Multiple Causes Can Prompt Quakes
Bürgmann cautioned about assigning specific causes to earthquakes, however.
He said he had seen some studies that correlated the 7.1 magnitude earthquake in Ridgecrest in July 2019 with water-related stresses.
“But I think you can’t really support that because the earthquake would happen anyways and seasonal snow and water loads happen every year, and they do so for hundreds of years,” he said. “And so to argue that just because there’s one single earthquake, just because it’s big (and) happened at a time where the snow could have made a difference, that to me is not very compelling.”

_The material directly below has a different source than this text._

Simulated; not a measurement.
{"formula": "Na3CdIn3Br8", "space_group": "R-3m", "property": "electric field gradients and quadrupole couplings", "method": {"name": "r²SCAN+rVV10", "program": "dft", "known_error": "In our tests on 74 crystals, 83 quadrupole couplings of various elements lay typically 10% from the measured ones, and within 25% four times in five, though small ones can be far off."}, "notes": ["The gradients are for atoms at rest. Vzz is the tensor's principal value of largest size. A coupling is the size of eQVzz/h, for the isotope's tabulated quadrupole moment Q (Stone, IAEA, INDC(NDS)-0833, 2021). A site's number counts its element's sites in the structure's order.", "Spin–orbit coupling is left out, which can move the gradients at and beside In. In our tests it moved some heavy elements' by next to nothing, and Bi's in Bi₂Se₃ by over half.", "The remaining notes are on the crystal's structure and ground state.", "The gap of a halide in r²SCAN+rVV10 is typically 25 to 35% too narrow, by our tests."], "structure": {"cell": {"a": 8.416, "c": 23.102}, "sites": [["Na", "9d", 0.5, 0, 0.5], ["Cd", "3b", 0, 0, 0.5], ["In", "9e", 0.5, 0, 0], ["Br", "6c", 0, 0, 0.2381], ["Br", "18h", 0.1587, 0.8413, 0.5687]], "relaxed_in": "r²SCAN+rVV10", "starting_structure": "a calculated one from the Alexandria database"}, "values": {"sites": {"Na": {"Vzz_1e21_V_per_m2": 0.173, "asymmetry": 0.2, "isotope": "23Na", "quadrupole_coupling_size_MHz": 0.435, "highest_NQR_line_MHz": 0.219}, "Cd": {"Vzz_1e21_V_per_m2": 0.39, "asymmetry": 0.0}, "In": {"Vzz_1e21_V_per_m2": -2.77, "asymmetry": 0.4, "isotope": "115In", "quadrupole_coupling_size_MHz": 51.7, "highest_NQR_line_MHz": 8.5}, "Br1": {"Vzz_1e21_V_per_m2": 3.31, "asymmetry": 0.0, "Vzz_axis": "along c", "isotope": "79Br", "quadrupole_coupling_size_MHz": 24.7, "highest_NQR_line_MHz": 12.4}, "Br2": {"Vzz_1e21_V_per_m2": 8.47, "asymmetry": 0.39, "Vzz_axis": "towards a neighbouring Cd", "isotope": "79Br", "quadrupole_coupling_size_MHz": 63.2, "highest_NQR_line_MHz": 32.4}}}, "ground_state": {"method": "r²SCAN+rVV10", "program": "dft", "energy_above_hull_meV_per_atom": 48, "magnetic_order": "none"}, "notes_on_the_results": {"notes": ["By Löwdin's projections, Br1's p orbital along the axis of Vzz holds 1.82 electrons, and the two across it 1.86 each on average; Br2's p orbital along the axis of Vzz holds 1.85 electrons, and the two across it 1.86 each on average. These counts move charge from anions to cations, so they compare only between sites with like neighbours, and to about 0.03 electron. In our tests an imbalance of under 0.2 electron followed the gradient poorly."]}, "run_times": {"this_property": ["r²SCAN+rVV10 single point with electric field gradients (15 atoms, 108 k-points): 21 s on 4 vCPUs (Intel Xeon).", "r²SCAN+rVV10 single point (15 atoms, 108 k-points): 56 s on 4 vCPUs (Intel Xeon).", "Together these used 5.1 vCPU-minutes."]}}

But in California there is at least one documented case of when an increase in surface water sparked an earthquake, Bürgmann said. A 5.9 magnitude earthquake struck in August 1975 in the vicinity of Oroville Dam and lake in what is known as an “induced” earthquake.
Berkeley scientists hypothesized that the earthquake occurred six years after the dam’s completion because large amounts of water had been released in the winter of 1974-75 to make way for an anticipated large snowmelt, and the rapid filling of the lake with snowmelt water increased underground pressure and may have reactivated a dormant fault.
Does any of this sound familiar? Dam operators in the Valley will be keeping a close eye on snowmelt this spring and summer, trying to time releases so that there’s enough room at Pine Flat, Friant, and San Luis to handle the inflows.
As of Sunday, San Luis Reservoir was at 98% of capacity, Pine Flat was 71%, and Friant was 61%, according to the California Department of Water Resources.
Swarms of Shallow Quakes at Mammoth
There’s yet another hydrologic factor that could have an impact on quakes, and that’s the movement of water seeping down from the earth’s surface into porous rock and affecting how that underground rock fits together — or creating conditions where the rock can start moving along a fault line.
Research by the U.S. Geological Survey that was published in 2019 tracked earthquake swarms near Mammoth Mountain with the rate of snowmelt as measured in creeks and streams and found that the rate of shallow earthquakes was 37% higher during wet seasons than drier ones.
Researcher Emily Montgomery-Brown and colleagues reviewed earthquake records dating back to 1984 and were able to establish a direct correlation between the amount of water channeling in mountain streams with the earthquake activity.
As the meltwater recharged underground aquifers, it changed the pore pressure of rocks 1 to 3 kilometers below the earth’s surface, the researchers learned.
“That’s a system where that water pressure effect is just really evident,” Bürgmann said. “But we don’t see that generally across California.”